I have more than 30k docs with lables and want to train for NER only. I ran both prodigy train and spacy train commands with --pipeline ner and rest of the options used default.
The accuracy is same in both ways. Why do i need to use spacy over prodigy.
i read this thread Prodigy ner.batch-train vs Spacy train. How can i tune Hyper parameters to improve accuracy of spacy train command.
spaCy is the library used unter the hood, so it makes sense to train with spaCy directly. Prodigy's training commands call into spaCy and do some Prodigy-specific stuff, like loading the datasets, merging examples, validation etc. So it's convenient to use for quick experiments. But you don't have to train with it. The fact that you get the same results when training with spaCy directly or via Prodigy's wrappper is a good thing – that's how it should be.
You can find some more details on the different approaches here: https://prodi.gy/docs/named-entity-recognition#training
Here are the docs for spaCy's
train command: https://spacy.io/api/cli#train
Thanks for the clarification. I am using spacy model in my staging environment. Its pretty cool and 90% predictions are promising. But I found out that sometimes model missing few entities due to the labelling issue. So I am in a position to correct some of the 30k docs. What’s the best way?. I have 30k data in text, spans format. Can I load back that 30k and do manual labelling?
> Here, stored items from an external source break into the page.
Values estimated by a neural network for possibly hypothetical materials (not simulated directly).

orthorhombic MgS<sub>3</sub>Zn<sub>2</sub> (space group Fdd2, orthorhombic)
functional: ML-r²SCANh
ion-clamped dielectric constant: 4.65

trigonal CaHfO<sub>8</sub>P<sub>2</sub> (space group P-3m1, trigonal)
functional: ML-HSE06
ion-clamped dielectric constant: 2.79

orthorhombic Ba<sub>3</sub>Ga<sub>2</sub>N<sub>4</sub> (space group Pnna, orthorhombic)
functional: ML-HSE06
ion-clamped dielectric constant: 5.93

orthorhombic BaHfSe<sub>3</sub> (space group Pbca, orthorhombic)
functional: ML-HSE06
ion-clamped dielectric constant: 7.87

monoclinic CrPaS<sub>6</sub>Sr<sub>2</sub> (space group P2<sub>1</sub>/c, monoclinic)
functional: ML-r2SCAN
ion-clamped dielectric constant: 7.42

TePS (space group P4212)
functional: ML-HSE06
ion-clamped dielectric constant: 9.1

MgNiB6O11 (space group Pmmn)
functional: ML-r2SCAN
electronic contribution to the dielectric constant from r2SCAN: 3.16

tetragonal BGeS<sub>4</sub>Sb (space group P-4m2, tetragonal)
functional: ML-HSE06
ion-clamped dielectric constant: 8.1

ML-DFT (r2SCAN) predicts that NiRu2Rh2 [No. 225] has a formation energy from the elements of 0.08 eV per atom. ML-DFT (r2SCAN) gives the (101) surface of LuGaCoSi2 [P4/nmm] a surface energy σ of 1.56 J/m². an ML model of the study of a defect (r²SCAN+rVV10, against HSE06's band edges, with one trapped carrier's self-interaction removed) predicts that Si substituting for P in In2Al4AsP5 [No. 8] (remark: further charges may be stable) has a ΔHf of the defect at EF = E_VBM + Eg/2 in its most favorable growth limit of 1.09 eV. ML-r²SCAN+rVV10 predicts that In(110) (I4/mmm) on a SrBi2Ta2O9(110) (Cmc2_1) substrate, fit 3 (remark: this method failed a lab check) has an interfacial work of separation of 0.70 J/m². ML-DFT (r2SCAN) predicts that CoBa [Pmma] has a bare plasma frequency ωpl of 1.86 eV. ML-DD-RSH-CAM predicts that As on S's site in Ag3NbSe2S2 [Cmm2] (remark: further charges may be stable) has a (0/-) thermodynamic transition level above the valence band edge of 1.25 eV. ML-DFT (r2SCAN) predicts that the (121) surface of YAuS2 [Pnma] has an IP of 5.82 eV. ML-r²SCAN+rVV10 predicts that the (101) KSrIr3Si3 surface [No. 129] has a workfunction of 3.49 eV.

# Properties predicted by machine learning for possibly hypothetical materials (not simulated directly)

Within ML-r2SCAN meta-GGA, NbHf3Pt4 (I4/mmm) is found to have an unscreened Drude plasma energy of 4.9 eV.

Y3IrS2 (Pmmn) was studied in ML-r²SCAN+rVV10, where its unscreened Drude plasma energy equals 2.9 eV.

Within ML-r2SCAN meta-GGA, MoISi (P-62m) is found to have an unscreened Drude plasma energy of 2.2 eV.

Within ML-r2SCAN meta-GGA, SrCaRu2Pd4 (Pm) is found to have an unscreened Drude plasma energy of 3.3 eV.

# Properties predicted by machine learning for real and hypothetical materials (not simulated directly)

With ML-DFT-r2SCAN, we obtain for Tm3Cu3Sb4 (I-43d) a hole eff. mass of 0.91 m_0.
With ML-r2SCAN, quasi-harmonic to first order, we obtain for Si4Ni3P2O15 (P-1) an αV/3 at 300 K (r2SCAN) of 5.8 ×10⁻⁶ K⁻¹.
With ML-DFT-r2SCAN, we obtain for Sr3AlAs3 (P4/mmm) (temperature: 300) a mean κ_lat at 300 K with no phonon–isotope scattering (r2SCAN phonon BTE) of 2.41 W/m-K.
Calculations on amorphous Al20Ca5Sb3Y72 with ML-r2SCAN with HSE06's shift (remark: a learned potential made the glass; this method failed a lab check) yield a predicted optical gap E_opt from Tauc extrapolation of 2.29 eV.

Yes, you can always export a dataset to a JSONL file and load it back in as the input data (e.g. in
ner.manual). You'll then see the annotations and can correct them if needed.
If you have more raw unannotated text, another thing you could do is use
ner.correct with your pretrained model. This should make it pretty easy to collect more data, because the model's predictions will be pre-selected and you only have to correct the mistakes. See here for an example: https://prodi.gy/docs/named-entity-recognition#manual-model
Thank you so much. I will do correct using manual and retrain model to improve accuracy.